The concept, known as proportionate regulation, is in response to two diverse regulatory philosophies, Campbell explained.

“At one end of the spectrum is global convergence,” she said. “Advocates of this position, of which Ontario is probably the most vocal, believe Canada needs a robust rules-based regulatory system that is highly harmonized with the U.S.”

“They cite Canada’s relatively small proportion of the global market as the rationale for harmonizing with the U.S.,” Campbell added. “They fear that any differences between the Canadian and U.S. regulatory systems may be a deterrent to foreign investors.”

On the other side of the debate are those, like B.C, who favour moving away from detailed prescriptive rules to a more flexible system, modelled on a principles-based approach, Campbell said.

Alberta sees merit in both those positions, she said, since the province has the second highest number of large companies, behind Ontario, and the second largest number of small cap firms, trailing B.C.

“We are sensitive to concerns about over-regulation but we also feel that market participants want more than just principles,” she argued. “We need to ensure that our regulatory approach doesn’t hinder the growth of small companies or the growth of big companies into international competitors.”

“It’s simply a recognition of reality,” she added. “There’s a difference between EnCana and a junior oil and gas company. Appropriate regulation may require additional regulation for the junior market.”

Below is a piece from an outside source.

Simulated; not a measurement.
{"formula": "Rh4CuGa3", "space_group": "R-3m", "property": "relaxed structure and formation energy", "method": {"name": "r²SCAN", "program": "dft", "known_error": "On alloys and other crystals with few anions or none in our tests, it missed measured formation enthalpies by 0.05 eV per atom and volumes by 1.5% on average. Its competing phases and elements may have used one too. Put on one zero, their energies agreed within 0.13 meV per atom in nine of ten, but about one magnetic run in fifty ended in another state."}, "notes": ["A learned potential took the relaxation's first steps, and DFT finished it. No distortion of lower symmetry was looked for, except any that an order of spins or orbitals brings, so the crystal may be unstable against one.", "The hull is built from a list of measured and predicted phases of these elements, in the same method. Most of those were relaxed by a learned potential and then loosely by DFT, which in a few left the potential's cell as it was.", "In our tests the cohesive energies of 22 transition metals missed by 0.4 eV per atom on average, and a compound carries its elements' errors in proportion.", "The states at the Fermi level are averaged over about 0.1 eV.", "A label such as Rh1 counts that element's sites, in the structure's order.", "The formation energy is relative to fcc Rh, fcc Cu and α-Ga."], "values": {"formation_energy_eV_per_atom": -0.626, "energy_above_hull_meV_per_atom": 0, "cohesive_energy_eV_per_atom": 4.9, "band_gap_eV": 0.0, "states_at_fermi_level_per_eV_per_atom": 0.34, "unenhanced_sommerfeld_coefficient_mJ_per_K2_per_mol_of_atoms": 0.79, "density_g_per_cm3": 10.7, "volume_Å3_per_atom": 13.27, "magnetic_order": "none", "dimensions_of_bonding": 3, "is_polar": false, "nearest_neighbours_Å": {"Rh–Ga": 2.53, "Rh–Cu": 2.6}, "neighbours": {"Rh1": "7 Ga (3 at 2.57, 3 at 2.63 and 1 at 2.64 Å), 1 Cu at 2.63 Å and 6 Rh (3 at 2.93 and 3 at 2.98 Å)", "Rh2": "5 Ga (1 at 2.53, 3 at 2.54 and 1 at 2.55 Å), 3 Cu at 2.60 Å and 6 Rh (3 at 2.98 and 3 at 3.05 Å)", "Cu": "8 Rh (6 at 2.60 and 2 at 2.63 Å) and 6 Ga at 2.93 Å", "Ga1": "8 Rh (2 at 2.53 and 6 at 2.57 Å) [cube]", "Ga2": "8 Rh at 2.54 to 2.64 Å and 3 Cu at 2.93 Å"}, "shortest_distances_of_other_pairs_Å": {"Ga–Ga": 3.04}, "lowest_mixture_of_other_formulas": [{"formula": "Rh6CuGa5", "space_group": "Cmmm", "share_of_atoms": 0.5, "formation_energy_eV_per_atom": -0.674, "structure_is_from": "Alexandria"}, {"formula": "Rh3CuGa2", "space_group": "P-3m1", "share_of_atoms": 0.5, "formation_energy_eV_per_atom": -0.564, "structure_is_by_analogy": true}], "energy_above_that_mixture_meV_per_atom": -8}, "structure": {"cell": {"a": 4.215, "c": 20.705}, "sites": [["Rh", "6c", 0, 0, 0.1271], ["Rh", "6c", 0, 0, 0.3777], ["Cu", "3a", 0, 0, 0], ["Ga", "3b", 0, 0, 0.5], ["Ga", "6c", 0, 0, 0.2544]], "relaxed_in": "r²SCAN", "before_relaxation": {"source": "a guess, made by putting other elements into another crystal's structure, and relaxing or resizing it with learned potentials", "space_group": "R-3m", "cell": {"a": 4.215, "c": 20.693}, "sites": [["Rh", "6c", 0, 0, 0.1273], ["Rh", "6c", 0, 0, 0.3781], ["Cu", "3a", 0, 0, 0], ["Ga", "3b", 0, 0, 0.5], ["Ga", "6c", 0, 0, 0.2548]]}}, "notes_on_the_results": {"notes": ["Another structure of this formula, one from Alexandria in space group Pmmm, lies 24 meV per atom above the crystal.", "The relaxed crystal is itself among the listed phases, one built by analogy with a form of ErRh₄Ga₃.", "No lower state came from starting with parallel spins."]}, "run_times": {"relaxation_and_ground_state": ["The learned potential PET-MAD, first guess at the structure, which DFT may not use (8 atoms): 12 s on 4 vCPUs (AMD EPYC).", "r²SCAN single point, 5 runs (8 atoms): from 8 s (338 k-points, light settings) to 16 s (864 k-points) on 4 vCPUs (AMD EPYC), summing to 63 s.", "r²SCAN relaxation (8 atoms, 392 k-points, 4 steps): 14 s on 4 vCPUs (AMD EPYC).", "r²SCAN single point with band energies (8 atoms, 500 k-points, bands at 213 k-points): 11 s on 16 vCPUs (AMD EPYC).", "Together these used 8.9 vCPU-minutes."]}}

The CSA is moving towards formally recognizing this concept, Campbell noted. “In each case, we will first ask ourselves whether we can develop a regulatory response that is appropriate for the entire market. If we can’t, then we consider different requirements for different sizes of issuers.”

Perhaps not surprisingly, regulators from B.C. and Ontario are not fully supportive of Alberta’s new direction.

“I’m a bit of a sceptic about going too far with two-tier regulation,” said Doug Hyndman, chair of the B.C. Securities Commission, who also spoke at today’s conference. “I think we can, if we put our minds to it, design rules that work for the whole Canadian market — that meet international standards but are not unduly prescriptive and burdensome for our market.”

But he agreed that there are clearly cases where it makes sense to differentiate between different sizes of issuers.

Ontario Securities Commission vice-chair Susan Wolburgh-Jenah was more critical, stating that embracing the two-tier approach could be dangerous. “I think it’s important to start the examination by saying can you obtain the objective for all companies with the same approach? The question should not be do we need a two-tier approach, but can we develop an approach that will work for everybody.”